Get A⊕(B+1) from A⊕B

Question

I have numbers A,B,C.D.

(⊕ is XOR)

C = A⊕B

D = A⊕(B+1)

Is there any way to get D from C, when I do not know A and B? How?

Thanks for help!

Answer 1

This is not possible. For example, suppose $A=B=0$. Then $C=0\oplus 0=0$, while $D=0 \oplus 1=1$. But if $A=B=1$, then we still have $C=0$, but now $D=1 \oplus 10=11$. Since one value of $C$ can correspond to two different values of $D$, $D$ cannot be deduced from $C$.

Answer 2

As Chris explains, you cannot find $D$ exactly.

However, you can narrow down the possible values for $D$ considerably, which can be important in some contexts (such as cryptography).
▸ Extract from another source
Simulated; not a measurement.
{"formula": "Fe5Ga3Si2", "space_group": "Cmcm", "property": "Bader charges", "method": {"name": "r²SCAN, with Bader's analysis of the density", "program": "our DFT code", "known_error": "In our tests on over 100 crystals, our DFT code's and VASP's mean charges of an element differed by 0.01 e in the median, and by about 0.3 e at most, in perchlorates, where our DFT code's match a calculation with all the electrons."}, "notes": ["Sites are numbered by element in the order of the structure's list, and are given only where an element's atoms differ by 0.05 e or more.", "A Bader charge is not an oxidation state: in a salt it's usually smaller, and in an alloy it also counts how the atoms share the space.", "Our own script averages the atoms' charges, and gives any maximum of the density on a bond between two like atoms of a non-metal or metalloid to those atoms.", "Electrons between the atoms, as in an electride, count as an atom's unless the density has a maximum there.", "The remaining notes are on the crystal's structure and ground state.", "r²SCAN puts the magnetic metals Cr, Fe and Co too low in energy beside many of their compounds, so one that has been made can seem unstable, most of all where that element is among its competing phases.", "r²SCAN can give a metal moments that are too large, or that the real one lacks, and can choose the wrong order."], "values": {"mean_charges_e": {"Fe": 0.01, "Ga": 0.08, "Si": -0.14}, "charges_of_unlike_sites_e": {"Si1": -0.11, "Si2": -0.17}, "mean_basin_volumes_Å3": {"Fe": 11.5, "Ga": 14.9, "Si": 14.7}}, "structure": {"cell": {"a": 3.947, "b": 11.733, "c": 11.377}, "sites": [["Fe", "4c", 0, 0.3409, 0.25], ["Fe", "8f", 0, 0.1536, 0.1419], ["Fe", "8f", 0, 0.4695, 0.6425], ["Ga", "4a", 0, 0, 0], ["Ga", "8f", 0, 0.3299, 0.0232], ["Si", "4c", 0, 0.7215, 0.25], ["Si", "4c", 0, 0.9591, 0.25]], "relaxed_in": "r²SCAN", "starting_structure": "a guess, made by putting other elements into a known structure and scaling its cell"}, "ground_state": {"method": "r²SCAN", "program": "our DFT code", "energy_above_hull_meV_per_atom": 54, "magnetic_order": "antiferromagnetic"}, "run_times": {"this_property": ["Our DFT code, r²SCAN single point with Bader charges (20 atoms, 324 k-points, spin-polarised): 2.2 min on 16 vCPUs (AMD EPYC)."]}}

$B+1$ always differs from $B$ in that a number of least significant bits have been flipped. No bit that is flipped is to the left of any bit that is preserved. This description carries over when you xor with the unknown $A$. So you can say that $D$ must be $C\oplus(2^n-1)$ for some $n\ge 1$.

(It is also easy to see that each of these values is in fact a possible value for $D$, given appropriate choice of $A$, no matter what $C$ is).